How To Make Scotch Eggs
The British Scotch egg is certainly a unique dish. Whoever had the idea to wrap a hard boiled egg in sausage, breadcrumbs and frying it was certainly having a very particular craving. However, it came to be, the dish is absolutely genius. The sweetness of the sausage mixed with the nuttiness of the egg and crunchiness of the breadcrumbs combines into one seriously scrumptious snack that tackles just about everything you could want in a dish. You can sauté them or deep fry them to get that great crunch that makes the dish so fun to eat. You can also play around with different kinds of sausage you want to coat the egg in, making it fun to play around with flavor combinations. We’ll take our Scotch eggs any way we can get them!

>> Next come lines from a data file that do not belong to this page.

[PBEsol] TaNbCo6 (Fm-3m), +3% biaxial strain in the (110) plane: near-Fermi-level density of states (DOS, window half-width ≈ 0.2 eV) = 1.091 states/eV per atom, strain energy = 33.38 meV/atom, avg. in-plane stress (+ = tension) = 14.61 GPa
[r2SCAN+SOC] VHfCN (I-4m2, #119): near-Fermi-level density of states (DOS, window half-width ≈ 0.2 eV) = 0.422 states/eV per atom
[HSE06] LaRhBiO6 (P312, #149) (remark: doubtful): calculated band gap = 0.44 eV
[LDA+SOC] Ti3Mo (Imma): near-Fermi-level density of states (DOS, window half-width ≈ 0.4 eV) = 1.434 states/eV per atom
[EAM (force field)] W5Mo4 (I4/mmm, #139), -2% (100) biaxial strain: strain energy = 21.47 meV/atom, avg. in-plane stress (+ = tension) = -10.87 GPa
[r²SCAN] Mg3Mn2HgS6 (P3m1, #156) (remark: not the ground state): ΔEf = -1.23 eV per atom
[evGW0@PBEsol] LaScTa2O8 (C2, #5), -2% (100) biaxial strain: calculated minimum vertical band gap = 6.040 eV
[HSE06] WMoSi2 (Imm2): ΔEf = -0.19 eV per atom
[HSE06] NbFe4Pd (F-43m, #216): lowest optical-branch frequency at the BZ center (negative for an imaginary mode) = 92.71 cm-1
[mBJ] CsIF6 (R-3): average electron effective mass = 4.00 m0
[MACE-MPA-0+D3(BJ) (machine-learned potential)] ZnCdOS (Cc, #9): atomic volume = 17.5 Å³/atom
[HSE06] Ir3Zn (P4/mmm): calculated band gap = 0.00 eV
[HSE06+D3] LaFBr2 (P63/mmc, #194), uniaxial [11-20] strain of -0.75%: lowest optical-branch frequency at the BZ center (negative for an imaginary mode) = 12.24 cm-1
[mBEEF] Li2HfZn3 (P4/mmm, #123) (remark: doubtful: the cell isn't fully relaxed): calculated band gap = 0.00 eV
[PBEsol] Ba2AuAs (Fm-3m, #225): Poisson's ratio (Voigt–Reuss–Hill average) = 0.260, polycrystalline longitudinal sound velocity = 3.108 km/s, speed of sound (shear waves, polycrystal) = 1.770 km/s, Debye temperature derived from elastic moduli = 188.3 K
[PBEsol] Al3GaS2Se4 (Cm, #8) (remark: doubtful): average electron effective mass = 0.41 m0
[r²SCAN] chromium monoboride (Cmcm, #63): atomic volume = 8.2 Å³/atom; vs measured: volume = 8.50 Å³/atom (diffraction)
[PBEsol] Pt3Cd (R-3m, #166): calculated band gap = 0.00 eV
[HSE06] PbSc2HfO6 (R3, #146) (remark: doubtful: it includes the strain energy of another functional's geometry): ΔEf = -3.15 eV per atom
[HSE06] Zr2NiP (Amm2, #38): lowest optical-branch frequency at the BZ center (negative for an imaginary mode) = 159.3 cm-1
[r²SCAN] AuSn (Pm-3m, #221): atomic volume = 21.8 Å³/atom; vs measured: AuSn (P63/mmc): volume = 22.35 Å³/atom (diffraction)
[MACE-MPA-0 (machine-learned potential)] PZT 50/50 (Cm, #8): ΔEf = -2.52 eV per atom
[BEEF-vdW] Ta3Pt (Pm-3n, #223): polycrystalline longitudinal sound velocity = 4.512 km/s, speed of sound (shear waves, polycrystal) = 2.388 km/s, Debye temperature derived from elastic moduli = 305.7 K
[r²SCAN] SrTi2C2 (I4/mmm, #139): lowest optical-branch frequency at the BZ center (negative for an imaginary mode) = 25.40 cm-1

So, watch along with our chef as he shows you how to make homemade Scotch eggs in this online culinary class. This dish is a great way to have fun with different European cuisines.
8 large free-range eggs
2 eggs, beaten
1.5 lb sausage meat
1 small bunch of fresh chives
¼ cup fresh parsley chopped
1 tbsp ground English mustard
½ tbsp nutmeg
Freshly ground black pepper
6 oz white bread crumbs
½ cup mayo
1 tbsp ground mustard
1/2 lemon juiced
1. Put 8 eggs into a pan of cold water and bring to the boil. Boil for 5 to 6 minutes, then transfer to a bowl of cold water. Once cooled, carefully peel them.
2. Put the sausage meat into another bowl with the herbs, nutmeg, mustard and pinch of salt and pepper. Mix together and divide into 8 balls.
3. Set up 3 plates for your breading station, one with a small hand full of flour, one with beaten eggs and the third with the breadcrumbs. Start by flouring your hands. In the palm of your hand, flatten the sausage ball into an oval shape patty. Roll a peeled egg into flour, then place in the middle of the patty. Gently shape the meat around the egg, molding it with your hands.
4. Roll the meat wrapped egg in the flour, shake off any excess, then dip into the beaten egg, followed by the breadcrumbs.
5. Heat the oil in a deep pan or fryer to about 325°F. Carefully lower the eggs into the pan and cook for about 4 minutes, turning them very so often, until golden. Removed with a slotted spoon and drain in kitchen paper.
6. Combine mayo, ground mustard and lemon juice to make the dipping sauce.